Fuse the functionality used in both `_merge_histogram` and the newly created `_assimilate_histogram`
Is your feature request related to a problem? Please describe. In an effort to adhere to the goal of achieving a clear paradigm of one, easy to understand, path for each of the following tasks for profiling: Updating, Getting, and Merging This issue focuses on clearing up the path to defining how to merge a profile (or parts of a profile) with a singular function path to achieving this goal.
The problem this issue addresses is the use of both _merge_histogram and the newly created _assimilate_histogram as well as other merging processes within the dataprofiler that repeat functionality/have overlapping goals for input and output.

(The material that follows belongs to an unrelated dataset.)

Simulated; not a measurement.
{"film": "Ru", "face": "Ru(0001)", "precursor": "Ru(CO)5", "co_reactants": ["NH3", "H2"], "about": "A calculated cycle of thermal atomic layer deposition (ALD), in growth on one face of the film itself, so it says nothing of nucleation on another material. Its values are calculated, and use a measurement only where they say so. The precursor and the process may never have been tried, and volatility wasn't calculated. * marks an adsorbed species, (g) a gas and (s) a solid. Formulas show which atoms are joined, and no multiple bonds.", "caveat": "In rev-vdW-DF2's tests of this slab with Cl, CO and an adatom, a finer k-mesh than the energies' moved an energy of adsorption by up to 0.01 eV (0.5%), a wider cell (where the site was the same) by 0.01 eV (0.6%), and more held layers by 0.07 eV (3.3%), where the percentages are of those energies' mean size.", "series": ["Thermal ALD on Ru(0001) with NH3 and then H2, in which the metal's precursor changes", "Thermal ALD on Ru(0001) from Ru(CO)5, in which the co-reactant changes", "Thermal ALD from Ru(CO)5 and NH3 and then H2, in which the film or its face changes"], "conditions": "Ru(CO)5 at 10 Pa for 2 s, then NH3 at 100 Pa for 10 s, then H2 at 100 Pa for 10 s, each followed by 5 s in vacuum.", "method": {"slab": "The slab was cut from the crystal at rev-vdW-DF2's lattice (a = 2.711, c = 4.276 Å), and is 6.4 Å thick, with its lowest 50% of atoms held.", "dft": "Plane-wave PAW DFT in our DFT code. Each adsorbed fragment and each step was calculated alone on a slab about 11 to 14 Å wide. Learned potentials proposed poses and paths, and rev-vdW-DF2 gave the structures and the adsorbates' harmonic vibrations. r²SCAN+rVV10, optB88-vdW and RPBE are single points on those. optB88-vdW is close kin to rev-vdW-DF2, so their agreement shows little. RPBE has no dispersion, and can leave a molecule unbound on those structures, which acts as a false barrier to its landing, so its kinetics means little for bulky precursors.", "network": "The steps were listed by rule: the loss of each ligand, the scissions of small fragments, chosen transfers of H and of ligands, 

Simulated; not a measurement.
{"series": "Hf0.5Zr0.5O2 with 4 X on cation sites and 4 N on anion sites, in a cell of 32 formula units, stress-free", "what_changes": "the element X", "about": "These values are gathered from the members' own records, and the series may have further members that aren't given here. A pair of members is compared in the methods that have both. The methods disagree on it if two put it in opposite orders, each by more than any stated margin, and it's otherwise too close to tell if one is within that margin. Signs are counted likewise. A percentage is null where the mean size is within the margin. Agreement between methods doesn't show that they're right.", "quantities": [{"quantity": "the monoclinic (P2₁/c) phase's energy over the polar phase's, in meV per formula unit", "methods_and_checks": ["DFT, from structures that the learned potential PET-MAD proposed. Each semilocal functional has its own relaxations, and any other method is a single point on those of r²SCAN+rVV10. The nearest checks against measurements follow, for r²SCAN+rVV10. The tetragonal phase's energy over the monoclinic's at 0 K, against the heats of that change in hot HfO2 and ZrO2: 28% too high on 2 values (mark 30%); the change is 98% off. This missed our marks. Whether the dopants with which one lab found a high remanent polarisation (Y, La, Sr, Ba, Nd, Sm and Er) favour polar over monoclinic HfO2, at 6.25%, more than those with a low one (Al, Ga, In, Mg, Co and Ni): 42 of 42 pairs go the right way. This met our marks. The order within either group wasn't tested. Which way HfO2's phases move with more Y, Sr, Ba, Mg or Ce, against experiment: 5 of 6 go the right way. This met our marks. The wrong one is Mg's."], "members": [{"member": "Nb", "r²SCAN+rVV10": -50.2, "r²SCAN": -66.4, "PBEsol": -67.8, "LDA": -57.1, "HSE06": -77.3}, {"member": "V", "r²SCAN+rVV10": -24.7, "r²SCAN": -37.7, "PBEsol": -43.2, "LDA": -35.4, "HSE06": -47.4}], "agreement": {"margin": 2.0, "all methods": {"on_each_member's_sign": {"agree": 2, "disagree": 0},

An example of a fix for achieving this paradigm is as follows:
We have implemented a much better way to put information from two histograms together with the creation of _assimilate_histogram and we should be able to use that function throughout the code while also achieving the previously desired functionality of _merge_histograms. We can see the old way of doing this in numerical_column_stats.py on line 1286. This recreates the histogram data which is more memory intensive than doing it the way we do in _assimilate_histogram.
Describe the outcome you'd like: I would like a singular path to merging profiles and their information that achieves the success of all currently existing functions usage.
Additional context:
For detail behind _assimilate_histogram the PR:
https://github.com/capitalone/DataProfiler/pull/815
Implements the more memory optimized solution
Summary of the new paradigm for histograms.
merge: (Built histogram + built histogram) update: (new data -> get hist on new data-> built histogram) + (existing built histogram)
All calculations should have a get, update, and merge.
Where get -> calcs from raw data.
merge -> takes two existing calcs and merges them
update -> takes in new data to add; get + merge